Today the subject came up again when a member of the class, in asking for prayer, noted that a difficult relationship continues to be, well….difficult. One gentleman noted that he himself has suffered all his life with being an EGR to many people, just for being who and what he is (Attention Deficit Disordered with a tendency toward depression, a retired law enforcement officer, and a generally opinionated individual who, because of his size and demeanor, intimidates some). He wasn’t angry, bitter, or even apologetic about being an EGR to many people. He says that he just simply is what he is and that, while he does struggle against his failings in pursuit of holiness and living in Christ, he is fundamentally the same person he’s always been and that a lot of people don’t seem to find that to be something that they can cozy up to and be warm toward. Let me say that, while I am aware of this gentleman’s rough edges, I know his heart to be both huge and tender and he is in no way an EGR for me. I find him to be easy to communicate with, generous to a fault, and very kind hearted. And yet, I know some for whom he is an EGR. My response to that is that they really haven’t taken the time or don’t have an interest in knowing him for who he really is.

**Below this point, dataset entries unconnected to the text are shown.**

Measured properties

Researchers measured Sr2(MnO4)OH (hydroxyapatite type) and found that its unit cell is a = 9.97 Å, c = 7.48 Å.
When FeO (cubic) is measured, the unit cell is a = 4.29 Å.
Researchers measured Sn17Zn7P22Br8 (Pm-3n, clathrate type-I) and found that its unit cell is a = 10.745 Å.
Researchers measured B2.89Si (R-3m, B4C type) and found that its unit cell is a = 6.319 Å, c = 12.713 Å.
Researchers measured VOBr (FeOCl type, 300 K) and found that its unit cell is a = 3.778 Å, b = 8.411 Å, c = 3.405 Å.
When PbTiO3 (tetragonal perovskite type) is measured, the unit cell is a = 3.896 Å, c = 4.136 Å.
Researchers measured NbSe2 (R3m, 3R, phase reported at Nb excess x about 0.11) and found that its unit cell is a = 3.45 Å, c = 18.88 Å.
When Lu4Zr3O12 (R-3) is measured, the unit cell is a = 9.631 Å, c = 17.89 Å.
When Al10Fe2La (Al10Fe2Yb type) is measured, the unit cell is a = 9.051 Å, b = 10.249 Å, c = 9.122 Å.
When Sb2Se3 (orthorhombic, along c, 298 K) is measured, the unit cell is c = 11.63 Å.
Researchers measured NiS (P63/mmc, NiAs type) and found that its unit cell is a = 3.43 Å, c = 5.34 Å.
When Co0.9Ni0.1Cr2O4 (powder, spinel) is measured, the unit cell is a = 8.332 Å.
Researchers measured AlN and found that its unit cell is a = 3.111 Å, c = 4.978 Å.
Researchers measured ZnCr2O4 (spinel) and found that its unit cell is a = 8.327 Å.
Researchers measured InBi (P4/nmm, tetragonal) and found that its unit cell is a = 5.014 Å, c = 4.784 Å.
Researchers measured Pb3P4O13 and found that its unit cell is a = 7.826 Å, b = 7.338 Å, c = 10.206 Å.
When Li2Pt3B (P4332, filled β-Mn type) is measured, the unit cell is a = 6.755 Å.
When Cu4PbBiFeS6 (miharaite) is measured, the unit cell is b = 12.003 Å.
When NaAuSn (low-temperature, E-phase, NiSiTi type, axes in Pna2_1 setting) is measured, the unit cell is a = 7.476 Å, b = 8.088 Å, c = 4.53 Å.
When (NH4)5In3F14 (P4/mnc, chiolite type) is measured, the unit cell is a = 8.046 Å, c = 12.658 Å.
Researchers measured Sb2S2O (kermesite) and found that its unit cell is a = 8.15 Å, b = 10.71 Å, c = 5.79 Å.
Researchers measured Yb5Co4Ge10 (P4/mbm, Sc5Co4Si10 type, 298 K) and found that its unit cell is a = 12.637 Å, c = 4.138 Å.
Researchers measured TiS0.8Se1.2 (P-3m1, CdI2 type) and found that its unit cell is a = 3.477 Å, c = 5.9 Å.
When DyMnO3 (orthorhombic) is measured, the unit cell is a = 5.279 Å, b = 5.843 Å, c = 7.378 Å.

Perhaps all of our EGRs are like that. We have not invested sufficient time in getting to know them. We have not sought to understand and love them just as they are. Our finding them an EGR, then, is more of a commentary on us than it is on them. That I would find it difficult and necessary to muster up within myself a higher degree of love, acceptance, patience, forebearance…in short, grace….for these individuals says more about my shortcomings as a vessel of grace, about the meagerness of my capacity for graciousness, than it does about them as needy individuals who are certainly as worthy of God’s grace as I am. Since I am only a conduit of the grace of God, who is the source of all grace, and since His grace is boundless and infinite for all of us, then the problem is not in the insufficiency of grace or in the demanding nature of the EGR personality, but it is in the undersized volume of my heart that I have not allowed God to fully develop in order that I might love as His heart loves.

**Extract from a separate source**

According to lab measurements, Cu (close packed cubic, 298 to 1356 K) has a linear thermal expansion coefficient of 22 10⁻⁶/K. In the laboratory, Pu (δ', average over axes, 723 to 752 K) shows a linear thermal expansion coefficient of -58 10⁻⁶/K. In the laboratory, Y2O3 (slope of smoothed expansion data, 1000 K) shows a linear thermal expansion coefficient of 8.5 10⁻⁶/K. According to lab measurements, Mg (along c, 323 to 523 K) has a linear thermal expansion coefficient of 29 10⁻⁶/K. According to lab measurements, GaAs (20 K) has a linear thermal expansion coefficient of -0.075 10⁻⁶/K. In the laboratory, Hf (P63/mmc, c.p.h., 600 K) shows a linear thermal expansion coefficient of 6.6 10⁻⁶/K. In the laboratory, Be (polycrystal, grade O-30H, contains minor BeO) shows a linear thermal expansion coefficient of 11 10⁻⁶/K. In the laboratory, Ti (polycrystal, 99.0% purity, 293 to 589 K) shows a linear thermal expansion coefficient of 9.4 10⁻⁶/K. According to lab measurements, Al6Si2O13 (mullite, 298 to 1673 K) has a linear thermal expansion coefficient of 5.4 10⁻⁶/K. In the laboratory, PbS (cubic) shows a linear thermal expansion coefficient of 20 10⁻⁶/K. In the laboratory, CeB6 (293 to 1073 K) shows a linear thermal expansion coefficient of 7.3 10⁻⁶/K. In the laboratory, AlNi3 (1300 K) shows a linear thermal expansion coefficient of 16 10⁻⁶/K.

It’s like the old adage that “the person whose finger points at others has three pointing back at herself.” (Take a moment to position your own hand in a pointing position and see what I mean!)

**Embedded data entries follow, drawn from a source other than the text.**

arsenic(II) sulfide (As4S4)
Band gap: 2.5 eV

Ga2Sn2S5
Band gap: 2.14 eV

V0.3333TiS2
Band gap: 0 eV

germanium disulphide
Band gap: 3.4 eV

Rb2Hg3Sn2S8
Band gap: 2.4 eV

SrTmCuS3
Band gap: 2.57 eV

sodium tetrathiostannate (Na4SnS4)
Band gap: 3.25 eV

Ba3S(GeOS3)
Band gap: 3.63 eV

barium aluminum sulfide
Band gap: 4.1 eV

CsCdAuS2
Band gap: 3.06 eV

So the next time a member of my class nods knowingly and offers the observation that someone is, most likely, an EGR, I’m going to remind them that Rick Warren was very clear that each of us is an EGR for someone. God, please grant that my everyday ordinary capacity for grace would be enlarged, that I could love and accept each person I encounter with your grace abounding so that no single individual is such a challenge for me that I have to reach down into some grace reserve to try to love them out of my own strength. Make it effortless and easy to give grace in an extravagant and overflowing kind of way, not begrudgingly and with an eye to giving only what is absolutely required.